From (3) we have that \[\begin{eqnarray} E(\theta \, | \, X) & = & k\sum_{x=0}^{2} \binom{n}{x} \int_{0}^{1} \theta \times \theta^{\alpha + x - 1}(1- \theta)^{\beta + n-x -1} \, d\theta \nonumber \\ & = & k\sum_{x=0}^{2} \binom{n}{x} B(\alpha + x +1,\beta + n -x). \tag{5} \end{eqnarray}\] Substituting \(n=10\), \(\alpha =4\), \(\beta = 4\) into (5) we have that \[\begin{eqnarray} E(\theta \, | \, X) & = & k\sum_{x=0}^{2} \binom{n}{x} B(5+x,14 -x) \nonumber \\ & = & k\{B(5,14) + 10B(6, 13) + 45B(7, 12)\} \nonumber \\ & = & k\left\{\frac{\Gamma(5)\Gamma(14) + 10\Gamma(6)\Gamma(13)+45\Gamma(7)\Gamma(12)}{\Gamma(19)}\right\} \nonumber \\ & = & k\frac{\Gamma(5)\Gamma(12)}{\Gamma(19)}\left\{(13\times 12)+10(5 \times 12)+45(6 \times 5)\right\} \nonumber\\ & = & k\frac{2106 \Gamma(5) \Gamma(12)}{\Gamma(19)} \tag{6} \end{eqnarray}\] Substituting for \(k\) in (6) we have \[\begin{eqnarray*} E(\theta \, | \, X) & = & \frac{\Gamma(18)}{1536 \times \Gamma(4) \Gamma(12)} \times \frac{2106 \Gamma(5) \Gamma(12)}{\Gamma(19)} \\ & = & \frac{2106\times 4}{1536 \times 18} \ = \ \frac{39}{128}. \end{eqnarray*}\]

Question 5

Consider the random variables \(X\) and \(Y\) which, for convenience, you may assume are continuous. Recall that the conditional expectation of \(g(X)\) given \(Y\) is defined as \[\begin{eqnarray*} E(g(X) \, | \, Y) & = & \int_{X} g(x)f(x \, | \, y) \, dx \end{eqnarray*}\] for any function \(g(\cdot)\) where \(f(x \, | \, y)\) is the conditional distribution of \(X\) given \(Y\). Prove that

\(E(X) = E(E(X \, | \, Y))\).

Note that \(E(X \, | \, Y)\) is a function of \(Y\) so that \[\begin{eqnarray} E(E(X \, | \, Y)) & = & \int_{Y} E(X \, | \, Y)f(y) \, dy \nonumber \\ & = & \int_{Y} \left\{\int_{X} xf(x \, | \, y) \, dx \right\}f(y) \, dy \tag{7} \\ & = & \int_{X} x \left\{\int_{Y} f(x \, | \, y)f(y) \, dy \right\} \, dx \nonumber \\ & = & \int_{X} xf(x) \, dx \ = \ E(X). \nonumber \end{eqnarray}\]
\(Var(X) = Var(E(X \, | \, Y)) + E(Var(X \, | \, Y))\).

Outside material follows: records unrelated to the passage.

Computed values

Q: What does PET-OMat-S (machine-learned potential) give for SrAgOF (P4/nmm) (at 8 GPa)?
A: The min. optical phonon freq. at Γ (imag. as negative) is -90.35 1/cm.

Task: estimate the PET-MAD-S 1.6 (machine-learned potential) result for trigonal zinc silicon nitride (ZnSiN2) (P3m1).
Answer: min. optical phonon freq. at Γ (imag. as negative) 180.8 1/cm

Task: estimate the PBEsol result for Li2GeMoO6 (R-3).
Answer: min. optical phonon freq. at Γ (imag. as negative) 111.0 1/cm, mean electronic dielectric constant ε_∞ 6.179, n_avg (long-wavelength limit, mean over directions) 2.486 and birefringence (n_e − n_o) -0.005

Task: estimate the PBE result for Cd2HgS3 (Imm2).
Answer: min. optical phonon freq. at Γ (imag. as negative) 32.09 1/cm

Notice that Question 5(a), by substituting \(g(x)\) for \(x\) in (7), is easily generalised to \(E(g(X)) = E(E(g(X) \, | \, Y))\). Now, \[\begin{eqnarray} Var(E(X \, | \, Y)) & = & E(E^{2}(X \, | \, Y)) - E^{2}(E(X \, | \, Y)) \nonumber \\ & = & E(E^{2}(X \, | \, Y)) - E^{2}(X). \tag{8} \end{eqnarray}\] where (8) follows from Question 5(a). Similarly, \[\begin{eqnarray} E(Var(X \, | \, Y)) & = & E(E(X^{2} \, | \, Y)) - E(E^{2}(X \, | \, Y)) \nonumber \\ & = & E(X^{2}) - E(E^{2}(X \, | \, Y)). \tag{9} \end{eqnarray}\] where (9) follows from the generalisation of Question 5(a) with \(g(X) = X^{2}\). Adding (8) and (9) gives the result.

Question 6

Consider the random variables \(\theta\) and \(X\). Consider an estimator \(t(X)\) of \(\theta\) and that we measure the quality of an estimator by its mean squared error, the expected squared distance between the estimator and \(\theta\). Show that, given \(X\), the choice \(t = E(\theta \, | \, X)\) minimises this mean squared error.

We seek to minimise \(E((t - \theta)^{2} \, | \, X)\) where, given \(X = x\), \(t = t(X)\) is a constant. Now \[\begin{eqnarray*} E((t - \theta)^{2} \, | \, X) & = & E(t^{2}-2t\theta + \theta^{2} \, | \, X) \\ & = & t^{2} - 2tE(\theta \, | \, X) + E(\theta^{2} \, | \, X) \\ & = & t^{2} - 2tE(\theta \, | \, X) + E^{2}(\theta \, | \, X) + Var(\theta \, | \, X) \\ & = & \{t-E(\theta \, | \, X)\}^{2} + Var(\theta \, | \, X). \end{eqnarray*}\] Now \(Var(\theta \, | \, X)\) does not depend upon \(t\) so \(E((t - \theta)^{2} \, | \, X)\) is minimised if we take \(t = E(\theta \, | \, X)\).